Will Robert Redford's 'The Company You Keep' Make Apologies for '60s Terrorists?

Will Robert Redford's 'The Company You Keep' Make Apologies for '60s Terrorists?

Robert Redford’s newest film features a pair of Weather Underground-style radicals still running from their violent pasts. Will Redford ask us to root for their freedom, or will the story show them finally paying for their actions?

The Company You Keep finds Redford directing and co-starring in a film sure to raise the hackles of anyone familiar with the tactics of extreme ’60s radicals.

The film boasts a brilliant cast, including Chris Cooper, Susan Sarandon, Julie Christie, Brendan Gleeson, Terrence Howard, Anna Kendrick and Shia LaBeouf. The trailer suggest a white-knuckle thriller, albeit one that hints at some serious moral equivalency regarding the actions of the people on the run.

Redford’s character, who apparently has ties to an extremist group from the era in question, has an 11-year-old daughter. The trailer tries to tug at our hearts when we consider the impact his potential incarceration will have on her.

Sarandon also plays a former radical, one who doesn’t appear very apologetic for the pain she inflicted on others. 

“The government was murdering millions,” Sarandon’s character says, apparently defending her own violent behavior.

“Sometimes the truth is not what it seems,” warns the trailer.

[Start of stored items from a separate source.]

DFT results

## NaAuHPS4 in P1
optPBE-vdW results
remark: doubtful: the cell and its end members may not have kept one structure
enthalpy of mixing ΔH_mix from the P1 end members Au2HPS4 and Na2HPS4: -5.674 meV atom⁻¹

## tetragonal ordered Ta0.5Nb0.5CoSi in P-4m2, +0.75% equibiaxial strain in (001)
MACE-MPA-0 (machine-learned potential) results
strain-induced change in total energy: 1.584 meV atom⁻¹
average in-plane stress (σ_xx + σ_yy)/2 (tensile > 0): 2.210 GPa

## triclinic Bi4O7 in P-1, (100) plane strained biaxially by +3%, remaining dimensions unchanged
r2SCAN+D4 results
calculated E_g: 1.57 eV
experiment: unstrained Bi4O7 (P-1): band gap = 1.82 eV (powder, UV-vis diffuse reflectance)

## rhombohedral TiAs2S6 in R3, (0001) plane strained biaxially by +1.5%, remaining dimensions unchanged
HSE06+D3 results
mean distance to the closest neighbouring atom: 2.200 Å
shortest As–neighbor distance in the first coordination shell: 2.169 Å
d_max from As to its first coordination shell: 2.346 Å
First-principles data

Formula  Symmetry  System  Method  Remark  Result
Y2OSeF2  R-3m  -  HSE  -  calculated smallest valence-to-conduction band gap at the same k-point 3.883 eV
KZnAuSe2 (potassium zinc gold selenide)  Cmme  -  r²SCAN  -  average electron effective mass 0.35 m₀
Ca2Nb2O7 (calcium niobium oxide)  C2/m  -  HSE  -  calculated smallest valence-to-conduction band gap at the same k-point 5.806 eV
Zr2Se3Te  P-6m2  -  r²SCAN+rVV10  -  calculated energy gap 0.0 eV
Cu2InGaSe4  I-4  +2% uniaxial strain along [110], other dimensions held  r²SCAN  without LO-TO splitting  highest Γ-point phonon frequency 227 1/cm
RbRhF6 (rubidium rhodium fluoride)  R-3m  -  r²SCAN+rVV10  -  maximum spin magnetic moment on a single atom 1.119 Bohr magnetons
MnNiPtAl intermetallic  F-43m  -  WC  -  density of electronic states g(E) within roughly 0.2 eV on either side of the Fermi level 0.590 states/eV per atom; ⟨vF⟩ 5.031 10⁵ m/s; spin polarization near the Fermi level -29.79 %; maximum spin magnetic moment on a single atom 3.487 Bohr magnetons
Ca2HfZrSb3P  Pm  -  PET-MAD-S 1.6 (machine-learned potential)  -  transverse wave speed cT in a polycrystalline solid 2.584 km/s; Debye temperature ΘD from the average sound velocity 287.3 K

Simulation summary

When germanium selenide [P63/mmc] ((10-10) in-plane biaxial strain of +2.4%) is calculated with DFT-HSE06, the volume is 23.1 Å³ per atom. When unstrained GeSe (Pnma) is measured, the volume is 22.57 Å³/atom (diffraction).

With PBEsol, we obtain for Pb3HfNb2O9 (Cmmm, orthorhombic) a formation energy of -2.3 eV/atom. Calculations on a 2D sheet of Au2Te2S with r²SCAN (remark: doubtful: it includes the strain energy of another functional's geometry) yield a formation energy of 0.1 eV/atom. With PBE, we obtain for MgCdZn2O4 (P3m1, trigonal) (P3m1 order with 30% unlike pairs) (remark: doubtful: it includes the strain energy of another functional's geometry) a formation energy of -1.6 eV/atom. With SevenNet-0 (machine-learned potential), we obtain for MgHfO3 (C2/m) a formation energy of -3.0 eV/atom. With PBE+D3, we obtain for Ba3Mg2HgB3O9F3 (R3, rhombohedral) (remark: doubtful: the cell isn't fully relaxed) a formation energy of -2.7 eV/atom. Calculations on Al4TeSeS2 (P3m1, trigonal) with rVV10 yield a formation energy of -0.7 eV/atom. Calculations on NaLiNb2S6 (R3, rhombohedral) with PBEsol yield a formation energy of -1.0 eV/atom. With PBE+D3(BJ), we obtain for TaSnTe4 (P2/m, monoclinic) a formation energy of -0.2 eV/atom. Calculations on Sr2Ag5Zn5 (P6mm, hexagonal) with PET-OMat-S (machine-learned potential) yield a formation energy of -0.2 eV/atom. With PET-OMat-S (machine-learned potential), we obtain for FeCo2Se4 (C2/m, monoclinic) a formation energy of -0.3 eV/atom. Calculations on CdSb (F-43m) with PET-OMat-S (machine-learned potential) yield a formation energy of 0.2 eV/atom. When CdSb (Pbca) is measured, the formation enthalpy is -14.4 kJ/mol (298 K). Calculations on Hf4W2BN (P-3m1, trigonal) with r²SCAN (remark: doubtful: it includes the strain energy of another functional's geometry) yield a formation energy of -0.3 eV/atom. Calculations on MoReSSe3 (P3m1, trigonal) with PBE+D3(BJ) yield a formation energy of -0.5 eV/atom. With PBEsol, we obtain for RbAu4Tl6 (P-6m2, hexagonal) a formation energy of -0.1 eV/atom. With MACE-MPA-0+D3(BJ) (machine-learned potential), we obtain for rutile GeO2 (P4_2/mnm, tetragonal) a formation energy of -1.9 eV/atom. Experimentally, GeO2 (P42/mnm) has a formation enthalpy of -580.1 kJ/mol, or -2.004 eV/atom (298.15 K). Calculations on Ca3SnSe4 (Pmmm) with r²SCAN yield a formation energy of -1.8 eV/atom. Calculations on W4Se7Te (Cm, monoclinic) with PET-OMat-S+D3(BJ) (machine-learned potential) yield a formation energy of -0.5 eV/atom. With SevenNet-l3i5 (machine-learned potential), we obtain for pyrite-type CuS2 (started as P21) (remark: doubtful: it includes the strain energy of another functional's geometry) a formation energy of -0.1 eV/atom. Calculations on Ni3GeO5 (P4/nmm, tetragonal) with PBE+U yield a formation energy of -1.5 eV/atom. With SevenNet-0+D3(BJ) (machine-learned potential), we obtain for Cu2GaAlO4 (P-3m1, trigonal) a formation energy of -1.7 eV/atom. Calculations on LiAsSe2 (C2/m, monoclinic) (started as C2/m) with PBEsol yield a formation energy of -0.5 eV/atom. Calculations on Pb2SiC (Cm, monoclinic) with PBEsol yield a formation energy of 0.5 eV/atom. With r²SCAN+D3(BJ)-ATM, we obtain for HfGeSi2O8 (Pm) a formation energy of -2.7 eV/atom. Calculations on MnCoPtPd (Pmmm) with MACE-MPA-0 (machine-learned potential) yield a formation energy of -0.2 eV/atom.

Simulation summary

| Compound | Case | Functional | Remark | Result |
|---|---|---|---|---|
| O-site N dopant in a-InGaZnO₄ | nearest neighbors of the original O atom: Ga (1.85 Å), Zn (2.05 Å), In (2.16 Å), In (2.55 Å) | r2SCAN | a learned potential made the glass; not checked against measurements, and a related check on crystals missed; one site in one model | transition level (+/-) above Ev 0.60 eV |
| *CHNH → *CNH + *H over Ru(101̄5) | - | rev-vdW-DF2 | - | C-H bond length in the transition state (breaking bond) 1.52 angstrom; modulus of the imaginary harmonic frequency of the transition structure on a rigid slab 750 cm^-1; Q_ads^TS (Bader, net) -0.75 e; ΔZPE‡ (forward) -0.11 eV |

Simulation summary

silver zinc iodide (Ag2ZnI4) in P-42m, tetragonal; GFN1-xTB (tight binding); electron band mass 0.37 m_e
AsSeCl in P21/m, monoclinic; DFT-LDA; electron band mass 0.26 m_e
aluminum orthoarsenate (AlAsO4) in F-43m, cubic; LDA+U; electron band mass 0.52 m_e
CaCuTeF in P4/nmm, tetragonal; r2SCAN meta-GGA (remark: doubtful); electron band mass 1.74 m_e
MnPtO4 in P-1; r²SCAN+rVV10 (remark: doubtful); electron band mass 1.36 m_e
K2CdSnCl6 in R-3; TASK; electron band mass 0.46 m_e
RbLi2F3 in I4/mmm, tetragonal; MS1; electron band mass 0.58 m_e
La2YCu3O6 in C2/m, monoclinic; DFT-LDA (remark: doubtful); electron band mass 0.63 m_e
CaMg2NSb in P4/mmm, tetragonal; SCAN+rVV10; electron band mass 0.06 m_e
Ca2In4SO7 in R3m, rhombohedral; DFT (PBEsol); electron band mass 0.27 m_e
MgCd2ZnO4 in R3m; AM05+U (remark: doubtful: the gap is so narrow that the bands may be inverted); electron band mass 0.12 m_e
MgZn5SSe5 in Pm, monoclinic; r2SCAN meta-GGA; electron band mass 0.15 m_e
RbNaLi2Te2 in P4mm, tetragonal; DFT (PBEsol); electron band mass 0.24 m_e
GaAl2BN4 in I-4, tetragonal; DFT-LDA; electron band mass 0.45 m_e
Sr3Lu4O9 in R32, rhombohedral; DFT (PBEsol); electron band mass 0.41 m_e
NaBZrO4 in I-4, tetragonal; r2SCAN meta-GGA; electron band mass 0.71 m_e
CsKHfF6 in P312, trigonal; rev-vdW-DF2; electron band mass 0.61 m_e
Na4AgI5 in Immm; r2SCAN meta-GGA; electron band mass 0.35 m_e
Ag2H6As2IBr in Pm; r2SCAN meta-GGA; electron band mass 0.34 m_e
PbB2SO2F2 in Cm, monoclinic; r²SCAN+rVV10; electron band mass 0.51 m_e
Be2SrAs2 in P-3m1, trigonal; DFT (PBEsol) (remark: doubtful); electron band mass 0.38 m_e
ThOHF in R-3m, rhombohedral; r²SCAN+D4; electron band mass 6.12 m_e
Ca2Li2SeTeF2 in P4mm; DFT (PBEsol); electron band mass 0.37 m_e
Zn3Cd3Se2Te4 in P3m1, trigonal; TASK; electron band mass 0.17 m_e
First-principles data

slab model of the orthorhombic Pca21 Hf<sub>0.5</sub>Zr<sub>0.5</sub>O<sub>2</sub> (001) surface (free-standing, 6 cation layers), polar axis c, Hf and Zr in alternate planes, with 2 × (O added as a peroxide) on each face per 26 Å² cell, faces named by its polarization as cut by r2SCAN on r2SCAN+rVV10 geometries (remark: not checked against measurements) → energy of the crystal that it was cut from relative to the bulk monoclinic (P21/c) phase 55.3 meV per cation
slab model of the orthorhombic Pca21 ZrO<sub>2</sub> (111) surface (free-standing, 3 cation layers), polar axis along c, 4 O per surface replaced by 2 F each, per 46 Å² cell by one-shot HSE06 on r2SCAN+rVV10 orbitals and geometries (remark: not checked against measurements) → energy of the crystal that it was cut from relative to the bulk monoclinic (P21/c) phase 62.4 meV per cation
slab model of the orthorhombic Pca21 HfO<sub>2</sub> (111) surface (free-standing, 2 cation layers), pristine surfaces, polar along [001], lateral lattice parameters relaxed, initial cell areas, faces identified by the initial polarization by LDA on r2SCAN+rVV10 geometries (remark: not checked against measurements) → energy of the crystal that it was cut from relative to the bulk monoclinic (P21/c) phase 48.6 meV per cation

First-principles data

When KBa$_2$AgBr$_6$ (R3) is calculated with PBEsol, the G$_{VRH}$ is 4.26 GPa, the isotropic Young's modulus in the Voigt–Reuss–Hill (VRH) scheme is 11.89 GPa, the stiffness matrix element C11 is 28.30 GPa, the stiffness matrix element C12 is 20.30 GPa and the stiffness matrix element C13 is 16.12 GPa.

When Zr$_4$CoAg (P4/mmm) is calculated with WC, the net spin moment is 0.12 Bohr magnetons per atom.

We ran PET-OMat-S+D3(BJ) (machine-learned potential) on K$_2$AuCuS$_2$ (C2/m) and found that its E$_{form}$ is -0.75 eV atom⁻¹.

When RbCs$_2$P (Fm-3m) is calculated with PBEsol, the mean atomic volume is 37.5 Å^3/atom.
Simulation summary

According to r2SCAN, ScO2 (C2/m) (-1.2% biaxial strain in the (001) plane) has a volume per atom of 10.4 Å³ per atom.
According to r2SCAN, CsRb2Ag3As2 (R-3m) has a volume per atom of 30.9 Å³ per atom.
At the LDA level, ordered Hg0.75Zn0.25Se0.5Te0.5 (R3m) shows a volume per atom of 28.7 Å³ per atom.
At the r2SCAN level, ordered In0.25Al0.75P0.25Sb0.75 (R3m) shows a volume per atom of 28.5 Å³ per atom.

Computed values

Crystal	Space group	Case	Theory	Remark	Result
Ni6Mn3CrNb2	C2/m	-	PET-OMat-S (machine-learned potential)	without LO-TO splitting	highest zone-center phonon 268 cm-1
BiBaO3	Pm-3m	-	MACE-MPA-0 (machine-learned potential)	-	formation energy -1.96 eV/atom
VNbCu2O6	R3	-4.5% uniaxial strain along [0001]	mBJ	doubtful	electron effective mass 2.55 m_e
PtZr6Se2	P-62m	-	r2SCAN+rVV10	doubtful: it includes the strain energy of another functional's geometry	formation energy -0.96 eV/atom
C12H8AgN5Te3	C2	-	HSE06+D3(BJ)	-	electron effective mass 2.11 m_e
NbB4	Immm	-	r²SCAN	-	formation energy -0.09 eV/atom
Cr3Mo5	P4/mmm	-	r²SCAN	-	density 9.346 g/cm³; mean distance to the nearest neighbour 2.617 Å; lattice constant a 3.046 Å; lattice constant c 12.18 Å; mean distance from the Mo site to its first shell of neighbours 2.798 Å
KBaAs	F-43m	-	GGA-PBEsol	-	shear modulus (Hill average) 11.44 GPa; Young's modulus (Hill average) 29.63 GPa; elastic constant C11 45.27 GPa; elastic constant C12 13.57 GPa; elastic constant C44 9.17 GPa
CoPtPd2	I-4m2	-	HSEsol	-	calculated band gap 0.00 eV
Sn2IrMg	Cmcm	-	r2SCAN+rVV10	doubtful: it includes the strain energy of another functional's geometry	formation energy -0.38 eV/atom
Ni3Pt3Ge4	Cm	at 5 GPa	r²SCAN	-	volume 14.2 Å³/atom
Sn2GeSe6	P-3m1	-	TPSS	doubtful: it includes the strain energy of another functional's geometry	formation energy -0.31 eV/atom
C10H10F6IN2P	C2/m	-1.5% biaxial strain in the (100) plane, other dimensions held	rVV10	doubtful	hole mass (harmonic mean over directions) 1.556 m_e
GaLiSe2	I-42d	-	LDA	doubtful: it includes the strain energy of another functional's geometry	formation energy -0.91 eV/atom
Hf4Cd3MgN8	C2	on the lattice of MgZn3Hf4N8	HSE06	-	calculated smallest direct gap 3.366 eV
Gd2S3-type Y2O3	Pnma	+1.6% biaxial strain in the (001) plane	GGA-PBEsol	-	electron effective mass 0.70 m_e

Simulation summary

## SrRh6SiAs3 in P-6m2, neutral native Rh interstitial, 33 atoms per supercell, pure elements as reference
mBEEF results
remark: doubtful: it includes the strain energy of another functional's geometry
formation enthalpy: 3.97 eV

Simulation summary

Within PBEsol, TiCrN2 [P-6] is found to have a formation energy of -1.01 eV/atom.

DFT results

PBE+D3(BJ) gives neutral selenium on the molybdenum site (Se(Mo)) (site 2 of 3) in WMo3Se8 in #25 (24-atom cell) (remark: doubtful: the moment doesn't fit the electron count, so bands are partly filled on this k-mesh) a net spin moment of the cell of 0.607 μB and a largest spin moment on one atom of 0.204 μB.
DFT-PBE gives a neutral vacant tellurium site (Va(Te)) in a sheet of HfTe2 (hafnium(IV) telluride) (36-atom cell, Te-rich) (remark: doubtful: it includes the strain energy of another functional's geometry) a formation energy of 2.39 eV.
SevenNet-0 (machine-learned potential) gives LiAgGa2S4 in Fmm2 a volume of 21.2 Å³ per atom.
DFT-r2SCAN gives the (010) surface of Al2GaAs3 in Imm2 (12.2 Å film) a calculated smallest direct gap of 1.987 eV.
DFT-HSE06 predicts that cubic aluminium arsenide has a calculated widest gap near the Fermi level of 2.167 eV and a calculated gap between filled and empty levels of 2.167 eV. When it is measured, the band gap is 2.1 eV (zinc blende, photoresponse of surface barrier contact).
PBE+D3(BJ) gives Sn4S7Se in P3m1 a lattice constant a of 3.688 Å and a lattice constant c of 23.30 Å.
DFT-PBEsol gives the (0 1 0) facet of AgInSn in #8 (10.6 Å film) a calculated band gap of 0.00 eV.
DFT-r2SCAN gives CdHg2Te3 in #156 a lattice constant a of 4.649 Å and a lattice constant c of 11.37 Å.
DFT-PBEsol gives arsenic incorporated on the selenium sublattice (As(Se)) in Hg3SeTe2 in #119 (1 in 5) a substitution energy of 0.93 eV.
DFT-PBEsol predicts that a neutral vacant oxygen site (Va(O)) (site 7 of 8) in MgZn7O8 in #156 (48-atom cell) has a calculated widest gap near the Fermi level of 1.071 eV and a calculated gap between filled and empty levels of 1.071 eV.
DFT-PBE predicts that germanium incorporated on the silicon sublattice (Ge(Si)) in LuRu2Si2 in #139 (1 in 10) has a substitution energy of 0.70 eV.
DFT-PBE gives a neutral native tellurium interstitial (Te(i)) in cubic zinc telluride (32-atom cell) a largest shift of a host atom of 1.388 Å.
DFT-PBE gives scheelite zirconium orthogermanate a volume of 10.8 Å³ per atom. Measurements on it find a volume of 10.41 Å³/atom (diffraction).
HSE06@PBE gives the (0 1 0) facet of HgZn3S4 in #8 (5.9 Å film) a calculated band gap of 3.09 eV.
DFT-HSE06 gives the (11-20) surface of HgZnSeTe in P3m1 (8.5 Å film) a calculated band gap of 1.92 eV.
DFT-PBEsol gives Mg4SnGeSi2N8 in #1 a transverse speed of sound in a polycrystal of 4.575 km/s and an elastic Debye temperature of 667.9 K.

Redford’s work behind the camera can be erratic, veering from the brilliant Ordinary People to the heavy-handed Lions for Lambs. He’s been a movie star for far too long not to have some grasp of what consumers want to see, and we’re guessing a feature-length defense of terrorism won’t rally ticket sales, assuming that matters to the Sundance Film Festival founder.

The source material is cause for concern. Author Neil Gordon’s yarn has a very sympathetic take on the terrorists in question.

We’ll all find out where Redford’s creative impulses take him when The Company You Keep hits theaters April 5.